I thank the noble Lord, although I think my point stands. Throughout the passage of the Bill—in response to criticisms, when it was brought from the other place, that the Secretary of State had too many powers vested in him—we have sought to divest powers and to strengthen the independence of the commission. Whichever procedure is used in this House, this amendment seems to me to be running in the opposite direction. I also remind the House that the Bill already contains a provision in Clause 35 requiring the Secretary of State to review the performance of the new commission by the end of its third year of operation.
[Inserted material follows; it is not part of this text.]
According to ML-r²SCAN+rVV10, a-Se₀.₅₆Si₀.₂₈Ge₀.₁₆ (remark: a learned potential made the glass) has a Young's modulus E of 21 GPa. At the ML-r2SCAN meta-GGA level, Co₀.₄₄Ni₀.₃₆Y₀.₂ amorphous alloy (remark: a learned potential made the glass; the modulus is about 15% above a fully relaxed glass's) shows a Young's modulus E of 97 GPa. According to ML-r²SCAN+rVV10, amorphous Zn52Ge18Ga17In13 oxide (remark: a learned potential made the glass) has a Young's modulus E of 92 GPa. At the ML-r²SCAN+rVV10 level, a-Zr₀.₄₅Al₀.₃₅Si₀.₂O₁.₈₂ (remark: a learned potential made the glass) shows a Young's modulus E of 123 GPa. According to ML-r²SCAN+rVV10, amorphous Hf83Co17 oxide (remark: a learned potential made the glass) has a Young's modulus E of 145 GPa. According to ML-r²SCAN+rVV10, a-Mg₀.₄₂Al₀.₃₆B₀.₁₄Ba₀.₀₈O₁.₂₅ (remark: a learned potential made the glass) has a Young's modulus E of 99 GPa. At the ML-r²SCAN+rVV10 level, a-Zn₀.₅₇Si₀.₂₄Ga₀.₁₁Al₀.₀₈O₁.₃₃ (remark: a learned potential made the glass) shows a Young's modulus E of 88 GPa. According to ML-r2SCAN meta-GGA, Mo₀.₅₈W₀.₂₅Fe₀.₁₇ amorphous alloy (remark: a learned potential made the glass; the modulus is about 15% above a fully relaxed glass's) has a Young's modulus E of 175 GPa. At the ML-r²SCAN+rVV10 level, a-Al₀.₄₈Zr₀.₃Ta₀.₂₂O₁.₈₇ (remark: a learned potential made the glass) shows a Young's modulus E of 133 GPa. At the ML-r2SCAN meta-GGA level, amorphous La18Ta27Zn32Ti23 (remark: a learned potential made the glass; the modulus is about 15% above a fully relaxed glass's) shows a Young's modulus E of 67 GPa. According to ML-r²SCAN+rVV10, a-Al₀.₆₂Zr₀.₂₇Ta₀.₁₁O₁.₇₅ (remark: a learned potential made the glass) has a Young's modulus E of 143 GPa. According to ML-r²SCAN+rVV10, a-(Al₂O₃)₀.₂₉₄(ZnO)₀.₄₄₈(In₂O₃)₀.₁₀₅(SiO₂)₀.₁₅₄ (remark: a learned potential made the glass) has a Young's modulus E of 110 GPa.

I turn next to the issue of conditional immunity, which I readily accept is the most difficult and challenging element of this legislation, but which, in the view of this Government, is essential if the new processes which the legislation establishes are to have a chance of working. I am grateful as always to the noble Lord, Lord Murphy of Torfaen, for his alternative proposal, instead of insisting on the wholesale removal of conditional immunity. Having been passed in your Lordships House by 12 votes, this was decisively overturned in the elected House by 92 votes—far more that the Government’s actual majority in the other place. As I have said, conditional immunity is, in this Government’s view, an important mechanism to help the independent commission to fulfil its functions.
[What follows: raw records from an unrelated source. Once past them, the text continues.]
# Learned estimates of DFT results for real and hypothetical materials (not calculations)

Crystal, Space group, Case, Method, Remark, Result
LiGaS2, Pca21, -, ML-HSE06, -, predicted band gap 4.2 eV
La4Zr2SnGe4Bi5, P-3m1, -, ML-r2SCAN+rVV10, -, plasma frequency 3.2 eV
MoPt3, P63/mmc, -, ML-r2SCAN, without LO-TO splitting, highest zone-center phonon 196 cm-1
Ta2GeRh, Fm-3m, (331) surface, ML-PBEsol, -, work function 4.4 eV
Th(AsO4)I, C2/m, -, ML-r2SCAN, -, predicted band gap 2.8 eV
a-AlFe (atomic ratio Al:Fe = 58:42), -, -, ML-r2SCAN, a learned potential made the glass; the modulus is about 15% above a fully relaxed glass's, Young's modulus 132 GPa
Ba12Nb6InBiO30, P63cm, -, ML-r2SCAN+U, -, hole mass 8 m_e
Ti3Se3S, Cm, -, ML-r2SCAN+rVV10, -, mean linear thermal expansion at 300 K 12 ppm/K
cubic Ge(100) covered by cubic Co2MnSi(110), -, -, ML-r2SCAN+rVV10, this method failed a lab check, work of separation 2.5 J/m²
VPt3 on AlP(001), -, -, ML-r2SCAN with HSE06 band edges, this method failed a lab check, electron barrier 0.8 eV
MnAl2ZnRh2S8, P-1, -, ML-HSE06, -, formation energy -1.0 eV/atom
melt-quenched amorphous SiB3.25C8.25 (mass density 2.945 g cm⁻³), -, -, ML-r2SCAN+rVV10, a learned potential made the glass, formation energy 0.5 eV/atom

# Neural-network predictions for real and hypothetical materials (not calculations)

crystal & space group & system & method & remark & result \\
\hline
glassy Ga$_{41}$Sb$_{17}$Se$_{42}$ & - & - & ML-r²SCAN & a learned potential made the glass & static dielectric constant 17 \\
glassy Zr$_{0.48}$Y$_{0.44}$Sn$_{0.08}$O$_{1.78}$ & - & - & ML-r2SCAN+rVV10 & a learned potential made the glass & formation energy -3.6 eV/atom \\
SnMg$_{2}$GeN$_{4}$ & I4mm, No. 107 & - & ML-r²SCAN & without LO-TO splitting & highest zone-center phonon 738 cm-1 \\
Fe(110) on LiTaO3(11−20) (lithium niobate structure) & - & - & ML-r2SCAN+rVV10 & this method failed a lab check & work of separation 1.9 J/m² \\
Sn in Ag at 700 K & - & - & ML-r²SCAN & - & free energy of segregation to grain boundaries -0.1 eV \\
LiSbO$_{2}$ & P2$_{1}$/c, No. 14 & - & ML-r2SCAN, quasi-harmonic to first order & - & mean linear thermal expansion at 300 K by r2SCAN 16 10⁻⁶/K \\
NaF(110) (rock salt structure)/Pb(111) interface & - & - & ML-r2SCAN+rVV10 with HSE06 band edges & - & electron barrier 3.5 eV \\
Ti4CP3 & P63/mmc & (0001) surface & ML-r²SCAN & - & surface energy 2.0 J/m2 \\
(10$\bar{1}$)-oriented Ca$_{2}$AsN$_{3}$ surface & C2/m, No. 12 & - & ML-r2SCAN+rVV10 & - & ionization potential 3.9 eV \\
Mg4SnSb & P4/mmm & - & ML-r²SCAN & - & bulk modulus 45 GPa \\
glassy Ti$_{0.64}$Zr$_{0.22}$Sr$_{0.14}$O$_{1.86}$ & - & - & ML-r2SCAN+rVV10 & a learned potential made the glass & formation energy -3.4 eV/atom \\
orthorhombic ZnSiN$_{2}$(100)/tetragonal Ba$_{2}$ZnN$_{2}$(001) & - & - & ML-r2SCAN+rVV10 & this method failed a lab check & work of separation 1.9 J/m² \\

Compound & Space group & Case & Functional & Remark & Result \\
\hline
(110)-oriented Zr$_{4}$Nb$_{3}$Pt surface & P4/mmm & - & ML-r2SCAN meta-GGA & - & Cl adsorption energy (r2SCAN) -2.93 eV \\
K2SmMoO4(VO4) & Ibca & - & ML-r2SCAN meta-GGA & 4f levels left out & estimated band-gap energy 3.93 eV \\
I4/mcm TiSb2(110) on P42/mnm SnO2(110) & - & - & ML-r2SCAN+rVV10 & this method failed a lab check & work of separation 1.94 J m⁻² \\
In2TeO6 & P321 & Nd on In's site, in the growth that favours it most & ML-r2SCAN with HSE06 band edges & further charges may be stable & formation energy ΔE$_{f}$ with the Fermi level at the center of the bandgap 0.62 eV \\
tungsten disilicide (110)/1L-MoS$_{2}$ junction & - & - & ML-r2SCAN+rVV10 with HSE06 band edges & this method failed a lab check & electron barrier height 0.50 eV \\
Cs$_{2}$Li$_{2}$SiRuSe$_{6}$ & P$\bar{1}$ & - & ML-r2SCAN meta-GGA & - & clamped-ion permittivity ε$_{∞}$ computed with the r2SCAN functional 5.27 \\
amorphous Sb46Ta42Y12 oxide & - & - & ML-r2SCAN meta-GGA & a learned potential made the glass & estimated bandgap energy with band tails included 3.26 eV \\
In$_{0.3125}$Al$_{0.4375}$Ga$_{0.25}$N/Al$_{0.3125}$Ga$_{0.6875}$N interface on a (10$\bar{1}$0) GaN substrate & - & - & ML-HSE06 with spin–orbit coupling & this method failed a lab check & valence-band edge of In$_{0.3125}$Al$_{0.4375}$Ga$_{0.25}$N above that of Al$_{0.3125}$Ga$_{0.6875}$N 0.21 eV \\
In$_{2}$SiGeO$_{7}$ & P2$_{1}$2$_{1}$2$_{1}$ & - & ML-r2SCAN meta-GGA & - & bulk elastic modulus 155 GPa \\
(101)-oriented Sb$_{2}$N$_{3}$F surface & P$\bar{1}$ & - & ML-r2SCAN meta-GGA & - & surface energy 0.17 J m⁻² \\
In$_{0.3125}$Ga$_{0.6875}$As$_{0.375}$Sb$_{0.625}$/aluminum antimonide interface on a (110) GaSb substrate & - & - & ML-HSE06 with spin–orbit coupling & this method failed a lab check & valence-band edge of In$_{0.3125}$Ga$_{0.6875}$As$_{0.375}$Sb$_{0.625}$ above that of AlSb 0.26 eV \\
LiMg$_{3}$AlGe$_{2}$TeSe$_{8}$ & Pc & - & ML-G0W0 with spin-orbit coupling & - & estimated band-gap energy 3.24 eV \\
a-Zn–Ga–Sn–O (23.6 at.% Zn, 10.3 at.% Ga, 9 at.% Sn and 57.1 at.% O) & - & - & ML-r2SCAN+rVV10 & a learned potential made the glass & E$_{form}$ -1.72 eV/atom \\
(001)-oriented NpI$_{3}$ surface & Pmmn & - & an ML model of the study of adsorption in HSE06 (starting from r2SCAN+rVV10's structures) & - & ΔE$_{ads}$(CO) at the HSE06 level -0.15 eV \\
LiB$_{3}$O$_{4}$(OH)$_{2}$ & R3m & - & ML-r2SCAN meta-GGA & - & total (electronic + ionic) dielectric constant 6.30 \\
Rb$_{16}$Hg$_{7}$PdF$_{32}$ & P4/mmm & - & ML-r2SCAN meta-GGA & - & total (electronic + ionic) dielectric constant 9.0 \\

I briefly remind the House that the aim of the Bill is simple and straightforward: to provide more information to more people in a shorter timeframe than is possible under current mechanisms, to establish the facts of what happened to the families who wish for that, and to help society both to remember the past and to look forward to a more genuinely shared future.
I understand that the aim of Amendment 44E in the name of the noble Lord, Lord Murphy of Torfaen, is to give family members a role in whether immunity should be granted. In the Government’s considered view, that would critically undermine the effectiveness of these provisions in their principal aim: the recovery of information for families. For example, the “public interest” consideration element in condition D would lead to uncertainty as to the circumstances in which immunity will be granted, undermining the clear and transparent approach that we have sought to develop.